In this paper we analyse use-cases of bi-mode multiple units with a fuel cell hydrogen power pack to identify vehicle requirements arising from infrastructure and operation. For this, we develop a methodology combining a geospatial assessment on available open data (i.e. Open Street Map and a digital elevation model) and a longitudinal dynamic simulation model of rail vehicles. Open data railway networks are suitable in this manner, but elaborate measures to account for data gaps and data inconsistencies are needed. Therefore, we deploy a routing and a smoothing algorithm for elevation profiles integrated in a geospatial model. The modelled data is fed into a simulation tool, which simulates force and speed trajectories at wheel.
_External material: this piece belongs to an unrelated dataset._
dose and purge of SiH4. Its barrier on the bare face is 2.42 eV. Made ten times faster both ways, it raises the growth a few cycles later from 0.0022 to 0.019, the most of 1 tried that pile up no residue. Over the last 20 of 200 more cycles the mean growth is 0.019 with that haste, and 0.0063 without. It makes a bare adatom, which real growth may not need."}}, "rev-vdW-DF2, if every adsorbate crowds every other": {"50 to 450 °C": "no growth of Mo3Si, with solid SiC favoured", "475 to 550 °C": "no growth of Mo3Si", "575 to 625 °C": "no growth of Mo3Si; the precursor by itself deposits more if its residues can form MoC", "650 °C": "no growth of Mo3Si"}}, "one_simulated_cycle": {"about": "Cycle 11 of rev-vdW-DF2's simulation at 475 °C, on each nm². Only the largest amounts are given.", "doses": [{"dose": "MoH2Cp2", "gases_given_off_less_taken_up": {"H2(g)": 1.0, "MoH2Cp2(g)": -0.23, "C2H2(g)": 0.0063}, "left_after_its_purge": {"Si*": 18, "Mo(cyclo[CCHCHCHCH])*": 3.1, "C2*": 0.79}, "change_in_solids": {"MoSi2(s)": 0.051}}, {"dose": "SiH4", "gases_given_off_less_taken_up": {"H2(g)": 1.1, "SiH4(g)": -0.47, "C2H2(g)": 0.042}, "left_after_its_purge": {"Si*": 18, "Mo(cyclo[CCHCHCHCH])*": 3.0, "C2*": 1.0}, "change_in_solids": {"MoSi2(s)": 0.11}}, {"dose": "H2", "gases_given_off_less_taken_up": {"C2H2(g)": 1.1, "H2(g)": -0.97}, "left_after_its_purge": {"Si*": 18, "Mo(cyclo[CCHCHCHCH])*": 2.9, "C2*": 0.082}, "change_in_solids": {"MoSi2(s)": 0.077}}], "atoms_still_piling_up_in_each_cycle": {"C": 0.0075, "H": 0.0059}}, "simulated_window_up_to_400_°C": {"rev-vdW-DF2": "none", "r²SCAN+rVV10": "none", "optB88-vdW": "none", "RPBE": "none", "agreement": "No functional has one.", "rev-vdW-DF2, if every adsorbate crowds every other": "none"}}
-6.5417], [2.1275, 9.4535, -0.9757], [2.086, 11.0371, -2.8294], [10.3976, 9.4535, -8.3956], [10.3984, 11.1018, -10.3083], [4.1206, 14.5034, -4.73], [4.1267, 16.143, -6.569], [4.1446, 14.5332, -0.974], [4.074, 16.1009, -2.8935], [4.1445, 4.3015, -8.3971], [4.1362, 5.9167, -10.3079], [2.0078, 9.4534, -8.3953], [2.0072, 11.1019, -10.3081], [4.1205, 4.2717, -4.641], [4.0739, 5.8693, -6.4776], [4.1236, 4.3243, -0.9223], [4.1267, 5.9113, -2.802], [4.1236, 14.556, -8.4488], [4.1279, 16.1693, -10.3081], [6.2028, 9.41, -4.7012], [6.2029, 11.0646, -6.5466], [6.2028, 9.4338, -0.9351], [6.2029, 10.9999, -2.8342], [6.2027, 19.6655, -8.4359], [14.473, 11.0802, -10.3081], [0.0142, 4.2718, -4.7301], [8.2783, 16.1429, -6.569], [-0.0097, 4.3017, -0.9738], [0.0608, 5.8692, -2.8936], [0.0143, 14.5034, -4.6411], [8.3312, 5.8692, -6.4773], [0.0112, 14.556, -0.9223], [0.0081, 16.1431, -2.8021], [10.3379, 9.4199, -4.6856], [10.3563, 11.0371, -6.5417], [-6.2623, 9.4534, -0.9756], [2.0493, 0.8054, -2.8293], [-2.0675, 9.4099, -4.6698], [-2.0675, 10.9998, -6.537], [-2.0676, 6.4232, -1.3431], [-2.0677, 13.9116, -2.7804], [6.2029, 6.4228, -8.0276], [6.2025, 13.9102, -10.3082], [8.2928, 11.6912, -8.4238], [8.2662, 19.0492, -10.3081], [-0.0232, 11.6771, -8.412], [8.5138, 8.9686, -10.3084], [2.0675, 6.5469, -4.6856], [2.065, 13.8937, -6.5666], [2.0605, 6.5673, -0.95], [2.0699, 13.8937, -2.8045], [10.3307, 6.5673, -8.421], [10.3736, 13.9489, -10.3082], [4.1316, 11.6488, -4.7016], [4.1509, 19.016, -6.5462], [4.1586, 11.6772, -0.9592], [-4.1543, 8.7874, -2.8122], [12.4287, 11.6771, -8.412], [6.2019, 7.6078, -10.3077], [2.0742, 6.5671, -8.421], [10.3019, 3.7173, -10.3082], [4.1316, 1.4171, -4.6694], [4.1161, 8.7874, -6.5588], [-4.1574, 11.6912, -0.9474], [4.151, 8.7844, -2.8249], [4.1127, 11.6913, -8.4237], [12.4095, 8.8175, -10.3081], [6.2025, 6.5228, -4.6634], [6.2025, 13.9116, -6.5908], [-2.0677, 16.7885, -0.9346], [6.2026, 13.8618, -2.8729], [6.2026, 16.7885, -8.4364], [6.2025, 3.755, -10.3081], [8.2741, 11.6489, -4.7016], [-0.0158, 8.7844, -6.5461], [-0.0233, 1.4456, -0.9592],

From the resulting trajectories we determine the necessary traction power at wheel, which has to be subsequently covered by a traction system. From the defined power demand, we derive indicative values for a fuel cell system and resultant net usable battery capacity. We deploy our model on a collection of railway services in Spain, Portugal and Germany currently operated with diesel multiple units. We consider 23 use-cases with varying vehicles and operational configuration. Determined power rates vary strongly and are especially sensible to operational issues such as very long or very short stopping times and to vehicle parameters such as vehicle mass. We determined net power at wheel capacities to be covered by fuel cell system between 82 kW and 674 kW. In relation we determined net usable battery capacities between 90 kWh and 274 kWh. Those demands cover demands for traction energy at wheel level, excluding auxiliary loads and efficiencies.